Fall Oral History Intern Jarrett Hill discusses the often overlooked Atlanta International Pop Festival and its ties to Woodstock.
Temperatures rose to triple digits as the fire department attached sprinkler heads to their hoses in an attempt to cool off the sea of Southerners before them. Some people found shelter under nearby pecan trees, working with friends and strangers alike to tie tapestries, tents, and any other shade together. In one review of the event, the crowd in such heat was compared to the sea of embattled soldiers waiting at the railroad yard in Gone With the Wind.  Watermelon rinds, having sustained people long after the concessions ran out, scattered the grounds of the Atlanta International Raceway, their sweet juices mixing with the dusty Georgia red clay that coated everything. Yet despite these conditions, spirits ran high. People’s favorite bands played for hours at a time, and a vibrant, proud community was forming.
Advertised as “the biggest event of its kind that the Deep South has ever seen” and promising everything from flowers to karate exhibitions to palm readers– this was the 1969 Atlanta International Pop Festival. 

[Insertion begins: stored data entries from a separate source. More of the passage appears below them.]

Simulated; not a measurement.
{"formula": "K3NaTh2O6", "space_group": "C2/c", "property": "point defect", "of": {"defect": "Na vacancy"}, "method": {"name": "DD-RSH-CAM supercell at one k-point, with the atoms held where r²SCAN left them after a search in PBEsol, and corrected for its size", "program": "VASP 6.6.1, with our DFT code for the band gap and the permittivities, and pydefect 0.10.1 for the correction"}, "notes": ["Charges from +1 to −1 were calculated, in a supercell of 72 atoms whose images lie 10.9 Å apart. There, at one mean-value k-point, away from Γ, VASP relaxed eight defect structures with PBEsol, and then, with r²SCAN, the best at each charge that the defect held. A relaxation stops, often at its first step in the second functional, once it is predicted to gain under 4 meV more in the first or 8 meV in the second, and that gain is counted. One that runs out of steps may have up to 50 meV left. The size correction (after Kumagai and Oba) uses a static permittivity of 8.9 to 14.8 by axis.", "Only the nearest neighbours are listed, so longer bonds may be left out.", "The remaining notes are on the crystal's structure and ground state.", "The gap in r²SCAN is typically 20 to 30% too narrow, by our tests.", "With spin–orbit coupling a gap in r²SCAN is usually too narrow, so it needn't be nearer the real one than the gap without."], "caution": "Some of these results are doubtful; see the notes after them.", "structure": {"cell": {"a": 6.292, "b": 10.904, "c": 12.613, "beta": 99.54}, "sites": [["K", "4c", 0.25, 0.25, 0], ["K", "8f", 0.2326, 0.0776, 0.4998], ["Na", "4e", 0, 0.9164, 0.25], ["Th", "4e", 0, 0.2506, 0.25], ["Th", "4e", 0, 0.5833, 0.25], ["O", "8f", 0.0991, 0.4166, 0.1517], ["O", "8f", 0.151, 0.2671, 0.6521], ["O", "8f", 0.1503, 0.0995, 0.1527]], "relaxed_in": "r²SCAN", "starting_structure": "a measured one from the Crystallography Open Database"}, "values": {"host_band_gap_eV": 7.06, "stable_charges": [1, 0, -1], "further_charges_may_be_stable": true, "transition_levels": [{"charges": "+1/0", "above_valence_band_eV": 1.53, "below_conduction_band_eV": 5.52}, {"charges": "0/-1", "above_valence_band_eV": 1.79, "below_conduction_band_eV": 5.27}]}, "ground_state": {"method": "r²SCAN", "program": "our DFT code", "energy_above_hull_meV_per_atom": 3, "magnetic_order": "none"}, "notes_on_the_results": {"notes": ["VASP then ran DD-RSH-CAM on four of the defect's structures and on the perfect cell, with the atoms held. Those are the states that were stable in r²SCAN or might become so, and the hybrid hasn't tested any other charge. The valence-band top is the perfect cell's highest level, moved by r²SCAN's step from its k-point to the true top, and the gap of 7.1 eV is DD-RSH-CAM's by our DFT code. These values leave out spin–orbit coupling, which narrows the ground state's gap by 0.22 eV. DD-RSH-CAM's share of exact exchange falls from 100% at short range to 31% at long range, which is the inverse of the crystal's electronic permittivity, and is half way between at 0.4 Å. Where a band edge is made of f levels, DD-RSH-CAM's gap can be far too wide. In our tests of CeO₂ and ThO₂, whose f shells are empty, it is 5.0 and 7.3 eV, where HSE06 gives 3.6 and 6.1.", "As the Fermi level rises through the gap, the defect's charge goes from +1 to 0, then −1. (+1/0) lies 1.53 eV above the valence-band top and 5.52 eV below the conduction-band bottom. (0/−1) lies 1.79 eV above the valence-band top and 5.27 eV below the conduction-band bottom.", "Counting from the valence-band top, the study from r²SCAN's energies, in HSE06's gap of 5.3 eV, has (0/−1) at 1.10 eV. That puts (0/−1) 4.16 eV below HSE06's conduction-band bottom. That study's energy at a charge of 0 isn't plain r²SCAN's, whose self-interaction tends to spread a carrier. The trapped hole's energy is taken from its orbital, as calculated in the same structure without that carrier.", "At a charge of −1, its 6 nearest O (at first 2.61 Å away) move about 0.15 Å outwards. At a charge of 0, with one unpaired electron and 85% of the atoms' spin on two O, its 6 nearest O (at first 2.61 Å away) move about 0.2 Å outwards. At a charge of +1, one O atom nearby moves 1.0 Å towards the site, and then has 1 O at 1.51 Å, while one other O atom moves 0.9 Å towards the site.", "At a charge of 0, DD-RSH-CAM leaves a force of 1.6 eV/Å, net of any in the perfect cell, on an atom, so that state might gain up to some tenths of an eV by relaxing. With self-interaction taken out, the study in r²SCAN traps a hole 1.10 eV from the valence-band top, at a charge of 0. Methods can differ by half an eV or more on such a carrier, even on one structure.", "No starting structure put a second hole into the first one's distortion, so a state with two may lie lower than any here, which would deepen its level or add one.", "In the study in r²SCAN, the last hole at a charge of +1 is bound hardly more deeply, if at all, than one that traps itself in the perfect crystal, which gains 0.57 eV with its self-interaction avoided. So it may belong or pass to the host, and that charge may not be stable."], "on_the_method": {"known_error": "This sort of defect wasn't checked systematically, but donors' levels deeper than 0.1 eV were 0.4 eV from measured ones on average, and anion vacancies' 0.2 eV."}}, "run_times": {"this_property": ["Our DFT code, r²SCAN DFPT permittivity and Born charges with their ground state (24 atoms, 30 k-points, further k-points of its own for the field's response): 28 s on 16 vCPUs (AMD EPYC).", "Our DFT code, RPA@r²SCAN dielectric matrix at one q-point with its ground state (24 atoms, 3 k-points, 1,780 empty bands, 150 eV screening cutoff): 1.7 min on 16 vCPUs (Intel Xeon).", "Our DFT code, DD-RSH-CAM single point (24 atoms, 12 k-points): 1.7 min on 16 vCPUs (Intel Xeon).", "Our DFT code, DD-RSH-CAM's screened stand-in single point with band energies (24 atoms, 12 k-points, bands at 1 k-point): 2.5 min on 16 vCPUs (Intel Xeon).", "Our DFT code, r²SCAN single point (24 atoms, 30 k-points): 11 s on 4 vCPUs (AMD EPYC).", "Our DFT code, HSE06 single point with band energies (24 atoms, 12 k-points, bands at 1 k-point): 1.8 min on 16 vCPUs (Intel Xeon).", "Our DFT code, r²SCAN single point with band energies (24 atoms, 50 k-points, bands at 4 k-points): 15 s on 16 vCPUs (Intel Xeon).", "Our DFT code, r²SCAN DFPT Γ-point phonons, permittivity and Born charges with their ground state (24 atoms, 30 k-points, further k-points of its own for the field's response): 64 s on 16 vCPUs (AMD EPYC).", "pydefect, finite-size charge corrections, 15 runs: 2 to 4 s each on 4 vCPUs, summing to 41 s.", "Its runs, timed or not, include those on the perfect crystal, and the semilocal search for the defect's structures."]}}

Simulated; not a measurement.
{"material": "amorphous Zn₅₇Al₁₈Si₁₈Sn₇ oxide", "nominal_atomic_percent": {"Al": 7.69, "O": 57.26, "Si": 7.69, "Sn": 2.99, "Zn": 24.36}, "how_its_cells_were_made": "The learned potential PET-MAD-S 1.6 cooled 6 melts of about 102 atoms (starting temperature 2700 to 3000 K) at 58 to 66 K/ps, with its pressure corrected to DFT's, to 45% of their starting temperature, and then to 300 K in a few ps. VASP, in r²SCAN+rVV10 without spin, then relaxed each glass's atoms and volume at 0 K. Springs kept the hot anions from pairing. So fast a quench leaves more disorder than a real glass has, and the composition may really crystallise or unmix.", "cell": "Number 4 of 6. One cell's values scatter about the glass's.", "atoms_in_the_cell": {"Al": 8, "O": 59, "Si": 8, "Sn": 3, "Zn": 25}, "structure": {"method": "A learned potential's quench, last relaxed in r²SCAN+rVV10 by our DFT code.", "cubic_cell_side_angstrom": 10.635, "positions_angstrom": {"Al": [[2.15, 0.13, 7.41], [5.77, 10.38, 10.34], [10.6, 5.33, 6.79], [1.56, 7.08, 4.55], [5.3, 6.16, 4.11], [3.03, 2.04, 5.54], [2.07, 3.16, 8.37], [6.44, 2.64, 1.38]], "O": [[1.1, 3.42, 9.97], [10.35, 10.3, 9.88], [5.83, 6.22, 9.6], [4.43, 10.38, 3.53], [9.26, 6.18, 3.27], [9.28, 8.65, 2.15], [5.11, 4.96, 2.9], [0.32, 3.69, 7.46], [4.26, 0.82, 10.44], [0.75, 9.67, 6.96], [3.64, 3.88, 9.05], [1.8, 6.25, 2.93], [2.58, 8.54, 3.83], [2.46, 9.39, 8.7], [9.39, 0.95, 6.21], [7.44, 9.55, 10.51], [8.73, 1.61, 8.74], [3.81, 0.57, 6.79], [5.73, 2.08, 7.85], [6.16, 5.05, 7.22], [8.72, 6.92, 9.79], [1.27, 5.73, 0.46], [5.07, 2.07, 2.29], [0.74, 5.6, 5.26], [4.83, 9.18, 0.67], [2.85, 3.31, 6.75], [2.18, 7.51, 6.22], [1.61, 1.07, 5.88], [6.81, 7.51, 7.34], [8.92, 9.12, 7.06], [8.3, 8.67, 4.53], [4.07, 6.04, 5.31], [4.53, 8.62, 5.64], [1.75, 1.4, 8.6], [2.33, 2.62, 3.91], [7.6, 3.34, 5.81], [7.5, 0.92, 3.55], [1.76, 8.31, 1.07], [6.81, 1.26, 0.33], [0.06, 8.06, 4.39], [6.39, 0.24, 6.17], [9.53, 1.31, 1.4], [10.16, 2.98, 4.21], [6.89, 5.73, 4.77], [7.04, 6.56, 1.41], [5.13, 7.75, 3.35], [0.27, 6.47, 8.11], [5.93, 3.81, 0.16], [3.67, 6.56, 0.85], [7.7, 3.48, 2.35], [0.46, 3.69, 1.91], [1.88, 0.61, 1.59], [5.65, 10.16, 8.58], [3.02, 3.84, 1.27], [4.68, 2.56, 4.94], [0.02, 10.62, 3.66], [4.26, 6.95, 7.76], [9.08, 4.32, 10.32], [8.8, 5.53, 6.71]], "Si": [[9.28, 7.78, 3.55], [3.76, 7.3, 6.27], [5.8, 6.51, 8.05], [4.16, 8.89, 4.03], [5.32, 0.53, 7.4], [1.52, 4.08, 0.75], [2.17, 6.79, 1.43], [7.43, 4.92, 6.1]], "Sn": [[10.07, 9.82, 5.44], [3.92, 3.44, 3.13], [8.63, 0.5, 10.46]], "Zn": [[4.35, 5.01, 10.52], [3.23, 9.02, 10.34], [7.71, 1.74, 6.98], [1.39, 0.63, 10.35], [3.87, 0.54, 1.71], [0.12, 4.76, 3.63], [8.74, 7.45, 7.98], [0.77, 1.78, 2.99], [8.84, 10.55, 2.74], [7.11, 9.05, 6.17], [5.76, 1.02, 4.27], [5.37, 7.47, 1.32], [9.84, 3.17, 8.98], [9.31, 3.24, 1.28], [10.31, 5.92, 9.94], [1.31, 8.05, 7.97], [4.86, 2.46, 9.71], [9.9, 10.59, 8.03], [4.68, 3.68, 7.13], [0.16, 2.33, 5.92], [8.21, 7.98, 0.65], [8.32, 2.51, 4.11], [7.36, 5.32, 10.43], [7.54, 5.35, 2.8], [1.32, 9.57, 2.53]]}}, "density": {"method": "The volume that VASP's r²SCAN+rVV10 gave after the learned potential's quench.", "known_error": "It was 4% from the measured density (root mean square) in 45 oxide glasses and dense films.", "g_per_cm3": 4.66}, "thermal_conductivity": {"method": "Calculated by the harmonic theory of Allen and Feldman, in r²SCAN+rVV10 without spin, by our plane-wave PAW DFT code. That relaxed the cell's atoms again at its volume, to 0.003 eV/Å, and found its force constants by perturbation theory, at 500 eV and Γ. They were interpolated to 4×4×4 wavevectors, with the long-ranged forces of the Born charges. A mode's diffusivity sums its couplings to the others by the heat flux, and we gave that sum's delta function a Gaussian's standard deviation of 1.2 meV, which is four spacings of the lower half of the modes. The modes have Bose–Einstein statistics, and the structure is frozen at every temperature. Anharmonicity, the long free paths of sound waves, any electrons' heat and a film's interfaces are left out.", "known_error": "It usually reads low, and it failed its check on films. For about 55 bulk oxide glasses at room temperature, it gave a median 0.8 of the measured value, and 0.65 to 1.1 for eight in ten. About a quarter of those were measured as diffusivities, which we multiplied by our own heat capacities. For 19 oxide and nitride films the median was 0.8 too, but that range was 0.5 to 1.6, and it predicted the changes between one laboratory's films no better than assuming none. In–Zn and In–Ga–Zn oxides read 0.45 to 0.75, and no oxide of Hf or Zr could be checked. Other temperatures are nearly unchecked, and the cold values can be much lower still, as Si₃N₄'s was at 100 K.", "at_300_k_w_per_m_k": 0.75, "along_x_y_and_z_at_300_k_w_per_m_k": [0.772, 0.703, 0.775], "by_temperature_w_per_m_k": {"100 K": 0.419, "150 K": 0.553, "200 K": 0.643, "250 K": 0.706, "300 K": 0.75, "400 K": 0.806, "500 K": 0.837, "600 K": 0.856}}, "dielectric_response": {"method": "Perturbation theory in r²SCAN+rVV10 by our DFT code, on a shifted 2×2×2 mesh, with the ions' part from the harmonic modes at Γ. One soft mode can dominate that part in a cell.", "known_error": "These weren't themselves checked against measurements. In 356 oxide cells both constants were a median 2% above those of a method in VASP, whose static constant erred by about 25% against measured oxides. That one was 1.6 to 1.8 times too high for five of nine films with much La or Zr, and only 0.4 to 0.6 of the four highest measured constants, those of Nb₂O₅, SrTa₂O₆, LaLuO₃ and a bismuth borate.", "electronic_dielectric_constant": 3.41, "static_dielectric_constant": 10.8, "mean_born_charges_e": {"Al": 2.81, "O": -1.9, "Si": 3.21, "Sn": 3.65, "Zn": 2.12}}, "run_times": ["r²SCAN+rVV10 relaxation, perturbation theory with a field and Allen–Feldman sums in our DFT code (103 atoms): 514 s on 16 vCPUs (AMD EPYC)."]}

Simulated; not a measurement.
{"formula": "MnCoB", "space_group": "Fmmm", "property": "relaxed structure and formation energy", "method": {"name": "r²SCAN", "program": "dft", "known_error": "On magnetic metals in our tests, it missed measured formation enthalpies by 0.08 eV per atom and volumes by 2% on average. Its competing phases and elements may have used any of our builds. Put on one zero, their energies agreed within 0.13 meV per atom in nine of ten, but about one magnetic run in fifty ended in another state."}, "notes": ["A learned potential took the relaxation's first steps, and DFT finished it. No distortion of lower symmetry was looked for, except any that an order of spins or orbitals brings, so the crystal may be unstable against one.", "The hull is built from a list of measured and predicted phases of these elements, in the same method. Most of those were relaxed by a learned potential and then loosely by DFT, which in a few left the potential's cell as it was.", "In our tests the cohesive energies of 22 transition metals missed by 0.4 eV per atom on average, and a compound carries its elements' errors in proportion.", "The states at the Fermi level are averaged over about 0.1 eV.", "The relaxed crystal is itself among the listed phases, one from the Materials Project.", "r²SCAN puts the magnetic metals Cr, Fe and Co too low in energy beside many of their compounds, so one that has been made can seem unstable, most of all where that element is among its competing phases. In our tests, the formation energies of CoSb, Co₂P, Zr₂Co, HfCo₂, FeGe, FeSi and Cr₃Si lay about 0.1 to 0.2 eV per atom above measured ones, but those of Pt's alloys with Cr or Fe (CrPt₃, FePt, FePt₃ and Fe₃Pt) lay about as far below.", "r²SCAN can give a metal moments that are too large, or that the real one lacks, and can choose the wrong order."], "caution": "Some of these results are doubtful; see the notes after them.", "values": {"formation_energy_eV_per_atom": -0.224, "energy_above_hull_meV_per_atom": 152, "cohesive_energy_eV_per_atom": 4.94, "band_gap_eV": 0.0, "states_at_fermi_level_per_eV_per_atom": 0.35, "unenhanced_sommerfeld_coefficient_mJ_per_K2_per_mol_of_atoms": 0.83, "density_g_per_cm3": 7.58, "volume_Å3_per_atom": 9.11, "magnetic_order": "ferrimagnetic", "kind_of_order_is_decided_in_this_method": true, "net_moment_μB_per_formula_unit": 1.88, "dimensions_of_bonding": 3, "is_polar": false, "nearest_neighbours_Å": {"B–B": 2.1, "Co–B": 2.16, "Mn–B": 2.2}, "neighbours": {"Mn": "4 B at 2.20 Å, 3 Mn (1 at 2.32 and 2 at 2.44 Å) and 8 Co (4 at 2.68, 2 at 2.69 and 2 at 2.71 Å)", "Co": "4 B at 2.16 Å, 3 Co (1 at 2.41 and 2 at 2.44 Å) and 8 Mn (4 at 2.68, 2 at 2.69 and 2 at 2.71 Å)", "B": "2 B at 2.10 Å, 4 Co at 2.16 Å and 4 Mn at 2.20 Å"}, "lowest_mixture_of_other_formulas": [{"formula": "MnB", "space_group": "Pnma", "share_of_atoms": 0.444, "formation_energy_eV_per_atom": -0.468, "structure_is_from": "the Materials Project"}, {"formula": "MnCo2", "space_group": "Cmmm", "share_of_atoms": 0.333, "formation_energy_eV_per_atom": -0.151, "structure_is_from": "our own calculations"}, {"formula": "CoB", "space_group": "Pnma", "share_of_atoms": 0.222, "formation_energy_eV_per_atom": -0.287, "structure_is_from": "the Materials Project"}], "energy_above_that_mixture_meV_per_atom": 98}, "structure": {"cell": {"a": 4.197, "b": 7.124, "c": 7.309}, "sites": [["Mn", "8h", 0, 0.163, 0], ["Co", "8i", 0, 0, 0.3352], ["B", "8f", 0.25, 0.25, 0.25]], "relaxed_in": "r²SCAN", "before_relaxation": {"source": "a calculated one from the Materials Project", "space_group": "Fmmm", "cell": {"a": 4.186, "b": 7.052, "c": 7.215}, "sites": [["Mn", "8h", 0, 0.1618, 0], ["Co", "8i", 0, 0, 0.3333], ["B", "8f", 0.25, 0.25, 0.25]]}}, "notes_on_the_results": {"notes": ["The formation energy is relative to antiferromagnetic δ-Mn (lower in r²SCAN than its usual form), ferromagnetic fcc Co (lower in r²SCAN than its usual form) and α-rhombohedral B.", "The crystal lies 152 meV per atom above another structure of this formula, one from Alexandria in space group Pmma. That structure has a formation energy of −0.376 eV per atom and 9.3 Å³ per atom, and is listed with 18 atoms in its primitive cell. On its own mesh of k-points, that structure's gap is zero in r²SCAN.", "In its magnetic order, a distortion shifts atoms by up to 0.04 Å, which is averaged out in the structure that is given."]}, "run_times": {"relaxation_and_ground_state": ["r²SCAN single point, 25 runs: from 3 s (6 atoms, 9×9×9 k-mesh, light settings) to 61 s (6 atoms, 12×12×12 k-mesh, spin-polarised) on 4 vCPUs, summing to 7.1 min.", "r²SCAN single point, 4 runs (spin-polarised, light settings): from 4 s (6 atoms, 672 k-points) to 12 s (12 atoms, 336 k-points) on 16 vCPUs, summing to 30 s.", "r²SCAN single point (12 atoms, 360 k-points, spin-polarised, light settings): 4 s on one H100 GPU.", "r²SCAN relaxation, 4 runs (spin-polarised): from 18 s (6 atoms, 9×9×9 k-mesh, 8 steps) to 30 s (12 atoms, 360 k-points, 8 steps) on 4 vCPUs, summing to 99 s.", "r²SCAN single point, 6 runs (spin-polarised, light settings): from 66 s (6 atoms, 9×9×9 k-mesh) to 5.1 min (12 atoms, 336 k-points) on 4 vCPUs, summing to 14 min.", "r²SCAN single point, 4 runs (spin-polarised, light settings): from 71 s (6 atoms, 9×9×9 k-mesh) to 6.6 min (12 atoms, 384 k-points) on 16 vCPUs (AMD EPYC), summing to 12 min.", "r²SCAN single point, with its SCF unconverged, 2 runs (12 atoms, 384 k-points, spin-polarised, light settings): 8.3 to 12 min each on 4 vCPUs (Intel Xeon).", "r²SCAN single point with band energies (6 atoms, 12×12×12 k-mesh, bands at 621 k-points, spin-polarised): 61 s on 4 vCPUs (Intel Xeon Platinum 8488C).", "Together these used 6.3 vCPU-hours and 4 s of an H100."]}}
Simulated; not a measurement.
{"formula": "Bi4V2O11", "space_group": "Cm", "property": "Seebeck coefficient against doping and temperature", "of": {"carriers": "holes"}, "method": {"name": "Boltzmann equation at a constant relaxation time, on HSE06's bands with spin–orbit coupling, as our own script fitted them to its levels and r²SCAN's", "program": "The DFT code and BoltzTraP2 26.3.1", "known_error": "In our only tests with gaps over 1 eV in r²SCAN, on three oxides and TiCoSb, whose gaps reach 2.2 eV, it fell short of all 14 measured coefficients, typically by a third."}, "notes": ["BoltzTraP2 interpolated the bands from 238 k-points that symmetry leaves distinct, and misses further points near the edges by about 2 meV.", "Each mass is that of one parabolic band with as many holes and the same conductivity or Seebeck coefficient.", "The values without an axis are for grains of all orientations side by side. In so low a symmetry the axes are the conductivity's principal ones, which are found anew at each doping and temperature.", "While one sign of carrier conducts, the coefficient depends on how the relaxation time changes with energy, and not on its length. The second set of values has scattering in proportion to the density of states, which in doped crystals missed measurements by more, nearly always falling short, and sometimes had the wrong sign.", "The highest power factor is sought among the dopings of 10¹⁷ to 10²¹ per cm³ that give the coefficient the carriers' own sign, and leave the Fermi level within 0.5 eV of the gap.", "Doping only moves the Fermi level in the static crystal's bands, which is crude at 10²¹ per cm³. Phonon drag and polarons are left out, and whether the crystal can be so doped or so heated isn't calculated.", "The remaining notes are on the crystal's structure and ground state.", "With spin–orbit coupling a gap in r²SCAN is usually too narrow, so it needn't be nearer the real one than the gap without."], "caution": "The crystal's structure or ground state is in some doubt; see the notes after the results.", "structure": {"cell": {"a": 6.054, "b": 14.491, "c": 5.967, "beta": 101.22}, "sites": [["Bi", "4b", 0, 0.1653, 0], ["Bi", "4b", -0.0071, 0.3308, 0.5028], ["V", "2a", 0.4486, 0, 1.0067], ["V", "2a", 0.9811, 0, 0.5337], ["O", "2a", 0.0846, 0, 0.2999], ["O", "2a", 0.2053, 0, 0.7801], ["O", "2a", 0.6775, 0, 0.899], ["O", "4b", 0.2113, 0.2482, 0.8309], ["O", "4b", 0.1438, 0.234, 0.3171], ["O", "4b", 0.3372, 0.3993, 0.5449], ["O", "4b", 0.4376, 0.0995, 0.1566]], "relaxed_in": "r²SCAN", "starting_structure": "a calculated one from the Materials Project"}, "values": {"net_doping_per_cm3": [1e+18, 1e+19, 1e+20, 1e+21], "seebeck_coefficient_microvolt_per_K": {"300 K": [586, 389, 200, 61], "600 K": [675, 477, 281, 103], "900 K": [721, 523, 325, 136]}, "seebeck_coefficient_with_scattering_by_density_of_states_microvolt_per_K": {"300 K": [527, 330, 146, 20], "600 K": [615, 417, 223, 50], "900 K": [666, 468, 271, 85]}, "seebeck_coefficient_by_axis_microvolt_per_K": {"best conducting": {"300 K": [585, 387, 197, 53], "600 K": [666, 468, 272, 90], "900 K": [707, 509, 311, 117]}, "second": {"300 K": [590, 393, 206, 71], "600 K": [687, 489, 294, 117], "900 K": [738, 540, 343, 157]}, "third": {"300 K": [583, 386, 200, 68], "600 K": [680, 482, 287, 111], "900 K": [728, 530, 333, 145]}}, "conductivity_over_relaxation_time_1e18_per_ohm_m_s": {"300 K": [0.014, 0.14, 1.3, 10], "600 K": [0.011, 0.11, 1.1, 8.6], "900 K": [0.0085, 0.085, 0.83, 6.7]}, "conductivity_over_relaxation_time_by_axis_1e18_per_ohm_m_s": {"best conducting": {"300 K": [0.023, 0.23, 2.2, 16], "600 K": [0.018, 0.18, 1.7, 13], "900 K": [0.013, 0.13, 1.2, 9.5]}, "second": {"300 K": [0.012, 0.12, 1.2, 10], "600 K": [0.01, 0.1, 1.0, 8.6], "900 K": [0.0084, 0.084, 0.82, 7.1]}, "third": {"300 K": [0.0069, 0.069, 0.66, 5.3], "600 K": [0.0056, 0.056, 0.55, 4.5], "900 K": [0.0044, 0.044, 0.43, 3.6]}}, "fermi_level_below_the_valence_band_top_eV": {"300 K": [-0.11, -0.05, 0.02, 0.15], "600 K": [-0.29, -0.17, -0.04, 0.12], "900 K": [-0.49, -0.31, -0.13, 0.08]}, "conductivity_mass_in_electron_masses": {"300 K": [2.0, 2.0, 2.1, 2.7], "600 K": [2.5, 2.5, 2.6, 3.3], "900 K": [3.3, 3.3, 3.4, 4.2]}, "seebeck_mass_in_electron_masses": {"300 K": [2.0, 2.1, 2.1, 2.1], "600 K": [2.0, 2.0, 2.0, 1.9], "900 K": [1.9, 1.9, 1.9, 1.8]}, "highest_power_factor_over_relaxation_time_1e10_W_per_m_K2_s": {"300 K": 5.9, "600 K": 12, "900 K": 14}, "doping_at_that_power_factor_per_cm3": {"300 K": 2e+20, "600 K": 4e+20, "900 K": 5e+20}, "seebeck_coefficient_at_that_power_factor_microvolt_per_K": {"300 K": 140, "600 K": 171, "900 K": 185}, "gap_of_these_bands_eV": 3.35}, "ground_state": {"method": "r²SCAN", "program": "dft", "energy_above_hull_meV_per_atom": 39, "magnetic_order": "none"}, "notes_on_the_results": {"notes": ["The bands are r²SCAN's, corrected by a fit to HSE06's own levels at 39 k-points. Near the edges the fit misses a point that is left out of it by about 8 meV, on average.", "The bands have a gap of 3.35 eV, against a gap of 2.58 eV in r²SCAN with spin–orbit coupling.", "Within 0.3 eV of their top, the valence bands have maxima at Γ (one valley).", "The remaining notes are on the crystal's structure and ground state.", "The crystal's relaxation moved far from the starting structure.", "Such an estimate is often off by about 10 meV per atom. The estimate rests on a structure that a learned potential relaxed, and DFT didn't.", "Another structure of this formula, one from the Materials Project in space group P2_1/c, lies 34 meV per atom below the crystal.", "Without spin–orbit coupling, a wide gap in r²SCAN of an oxide of Bi is typically within about 10% of the measured edge of absorption."]}, "run_times": {"this_property": ["r²SCAN+SOC single point with band energies, 7 runs (17 atoms, 36 k-points): from 19 s (bands at 5 k-points) to 65 s (bands at 89 k-points) on 16 vCPUs (AMD EPYC), summing to 4.0 min.", "Gaussian-process model of a hybrid's correction to the bands, 3 runs: 2 to 3 s each on 4 vCPUs (Intel Xeon), summing to 7 s.", "HSE06+SOC single point with band energies, 3 runs (17 atoms, 20 k-points, light settings): from 3.2 min (bands at 12 k-points) to 3.6 min (bands at 9 k-points) on 16 vCPUs (AMD EPYC), summing to 10 min.", "BoltzTraP2, band interpolation and Boltzmann transport (17 atoms, 26 bands, 238 irreducible k-points): 9 s on 4 vCPUs (Intel Xeon).", "BoltzTraP2, band interpolation and search for valleys (17 atoms, 26 bands, 238 irreducible k-points): 3 s on 4 vCPUs (Intel Xeon).", "Together these used 3.8 vCPU-hours."]}}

It is important to clarify that this was the first Atlanta International Pop Festival (also known as Atlanta Pop), held on July 4 and 5, 1969, at the Atlanta International Raceway in Hampton, GA. The second Atlanta Pop in 1970 is much more well-known as a descendant of Woodstock (even copying Woodstock’s slogan of “three days of peace, love, and music”), but the first instance of the festival plays an unsung role in American countercultural history. Held only two months before the festival in Bethel, 1969’s Atlanta Pop can be seen as the last rest stop on the long road to Woodstock, with a significant number of the now-iconic performers also playing, including Joe Cocker, Creedence Clearwater Revival, Janis Joplin, and the group widely considered the highlight of Atlanta Pop— Sweetwater. And while Atlanta Pop is, almost without fail, discussed with Woodstock, it stands on its own as a significant event in the cultural history of the Southeastern United States.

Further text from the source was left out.